Why Passwords and Passkeys Fall Short
Understanding the limitations of traditional authentication methods
Passwords and passkeys have served as the foundation of online authentication for decades, but they face significant limitations in modern security environments. Both rely on persistent credentials: a secret that must be stored, synchronized across devices, and recoverable in case of loss. This reliance introduces multiple risks that are increasingly difficult to mitigate.
Risk of Credential Syncing
One key concern is the risk of credential syncing. Passkeys often depend on cloud-based backup or sync mechanisms to provide cross-device functionality. While convenient, this approach expands the attack surface. A compromise of a cloud account or misconfiguration in the sync service can expose credentials across all connected devices. Enterprises often lack visibility into how credentials are replicated or restored, making centralized management challenging.
Recovery and Portability Vulnerabilities
Recovery and portability present additional vulnerabilities. Migrating credentials between devices or restoring access often requires fallback mechanisms, such as email-based recovery or temporary exports. These flows, while necessary for usability, introduce predictable attack vectors that adversaries exploit in account takeover attacks.
Shared Device Environments
Persistent credentials also present problems in shared-device environments. Devices accessed by multiple users, such as corporate workstations, kiosks, or family computers, are susceptible to accidental or intentional misuse of stored credentials. Even with operating system-level account separation, cached sessions, browser autofill, and local profiles can inadvertently expose authentication material.
Quantum Computing Threats
Looking further ahead, quantum computing presents new threats. While passkeys are less susceptible to phishing and replay attacks today, the public-key material they rely on can be harvested and decrypted by future quantum machines.

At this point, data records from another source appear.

Surrogate-model predictions

hcp Lu (101̄0)/tetragonal Hf₂Si (001)
functional: estimated r2SCAN+rVV10
interface separation energy: 3.3 J m⁻²

P42/mnm Ti2N(111) on I-4 BAsO4(100)
functional: estimated r2SCAN+rVV10
remark: this method failed a lab check: work of separation
interface separation energy: 4.4 J m⁻²

hexagonal Pt₂Ge (101̄1)/cubic TiN (100)
functional: estimated r2SCAN+rVV10
interface separation energy: 1.9 J m⁻²

cubic GaSb (110)/rhombohedral RbDyO₂ (0001)
functional: estimated r2SCAN+rVV10
interface separation energy: 0.3 J m⁻²

P6/mmm YSi2(11-20) on Fm-3m ErAs(100)
functional: estimated r2SCAN+rVV10
interface separation energy: 1.1 J m⁻²

cubic Sc₃InN (100)/fcc Pd (111)
functional: estimated r2SCAN+rVV10
interface separation energy: 4.3 J m⁻²

P63mc GaN(10-10) on I4/mmm Ba4Sb2O(001)
functional: estimated r2SCAN+rVV10
interface separation energy: 1.5 J m⁻²

NaTl-type LiGa (110)/tetragonal CuGaS₂ (110)
functional: estimated r2SCAN+rVV10
remark: this method failed a lab check: work of separation
interface separation energy: 1.1 J m⁻²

Approximate values: calculated results with some random noise added.

For a system consisting of a complex of oxygen-site nitrogen and oxygen-site carbon in monoclinic HfZrO4 (No. 7, ordered arrangement of the alloy atoms) (remark: C_O–N_O(+5) may not be converged; a level of C_O–N_O may be missing), the approximate HSE06 (+5/+3) thermodynamic transition level above the valence band edge is about 2.56 eV.
This section concerns a complex of an oxygen monovacancy and lanthanum-site yttrium in hexagonal La2O3, whose (+1/0) thermodynamic transition level above the valence band edge in approximate PBE0 is 4.29 eV.
When a complex of a silicon monovacancy and silicon-site hafnium in low quartz (SiO2) (remark: the host may rearrange around Hf_Si–v_Si(-1); Hf_Si–v_Si can rearrange into a lower defect) is treated with approximate PBE0, the (0/-1) thermodynamic transition level above the valence band edge is about 2.46 eV.
Property: (+5/+4) thermodynamic transition level above the valence band edge; system: N on O's site next to interstitial Cu in monoclinic HfO2 (P21/c) (remark: N_O–Cu_i(+5) may not be converged); approximate PBE0 value: about 1.6 eV.
Property: (+1/-1) thermodynamic transition level above the valence band edge; system: Ge on Si's site next to interstitial K in α-quartz SiO2 (P3221) (remark: the host may rearrange around Ge_Si–K_i(-1)); approximate HSE06 value: 5.23 eV.
The (+2/0) thermodynamic transition level above the valence band edge for a complex of hydrogen at an interstitial site and gallium-site tin in monoclinic InGaZnO4 (No. 10, ordered arrangement of the alloy atoms), according to approximate HSE06, is 3.0 eV.
Please note that all values here are machine-learned estimates of the indicated method's results, not actual calculations or measurements. Some random noise has been added.

At the surrogate HSE06 level, the pairwise binding energy for the nearest-neighbour configuration of F occupying one O site and Ba at a site normally held by Al in Al2O3 (C2/m) (remark: all defects neutral) is 6.02 eV.
Based on surrogate HSE06, the pair binding energy (energy of the isolated neutral defects minus that of the neutral pair) for a pair of adjacent defects in ZrSiO4 (I41/amd) comprising an interstitial Cl atom and the Mn_i defect is estimated at about 4.41 eV.
Our surrogate HSE06 estimate of the interstitial detachment energy (cost of moving the added interstitial far from the cluster, all species neutral) for an extra B atom between lattice sites held at the Bi2V cluster in Si is about 5.3 eV.
In surrogate r2SCAN+rVV10, the relaxed separation work associated with Zn(0001) on antifluorite-type Li2O(110) with 0.35 ML of F trapped beneath the film (remark: this method failed a lab check: a work of adhesion's change between two substrates) is about 1.5 J/m².
Our surrogate HSE06 estimate of the neutral binding energy (referenced to the two isolated neutral defects, positive if pairing is favoured) for a vacancy left by a missing O atom paired with substitutional Hf on the Mg site at nearest-neighbour distance in MgO (Fm-3m) is about 1.28 eV.
Our surrogate HSE06 estimate of the trap binding energy (last interstitial only, all species neutral, positive if trapped) for the C_i defect added to a single InV defect in silicon is 5.1 eV.
At the surrogate HSE06 level, the neutral-pair binding energy (positive when the pair is more stable than its separate neutral parts) for the Ta_i defect in the first coordination shell of substitutional Te in Ge is 1.2 eV.
This section concerns the Au(111)/C40-type NbSi2(11-21) boundary decorated with 12.1 B atoms per square nanometre (remark: not checked against measurements), whose interfacial work of separation in surrogate r2SCAN is about 1.25 J/m2.
The table lists the surrogate HSE06 neutral-state binding energy for a substitutional Fe atom immediately neighbouring a substitutional Sc atom in Si as 1.57 eV.
Note that the surrogate HSE06 complex binding energy (sum of the two neutral formation energies minus that of the neutral pair) for one C atom in place of a host Si atom with Ta on the Si sublattice as its nearest neighbour in HfSiO4 is 0.90 eV.
For an interstitial Au atom where Tl meets SiGe(001) (remark: an idealized interface), the surrogate r2SCAN bulk-to-interface segregation energy is -2.8 eV.
System: one Fe atom in an interstitial position at the buried interface of ZrGe2-covered SiGe(110) (remark: an idealized interface); functional: surrogate r2SCAN; dopant segregation energy (positive if the dopant prefers the semiconductor interior to every interface site): -1.7 eV.
Method: surrogate r2SCAN; property: interface segregation energy (lowest-energy interface site minus semiconductor bulk site); structure: the La3In (relaxed from COD 1538828)/Si(001) heterointerface hosting one Cr atom in an interstitial position (remark: an idealized interface); value: -1.9 eV.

This creates the potential for "harvest now, decrypt later" attacks.
How Hawcx Addresses These Limitations
Hawcx addresses these limitations by eliminating the reliance on transferable, persistent credentials. Authentication becomes device-bound, using short-lived zero-knowledge proofs that never leave the user's device. This approach removes sync and export risks, reduces exposure in shared-device scenarios, and mitigates potential quantum vulnerabilities. The result is a security model designed for modern threat environments without compromising usability.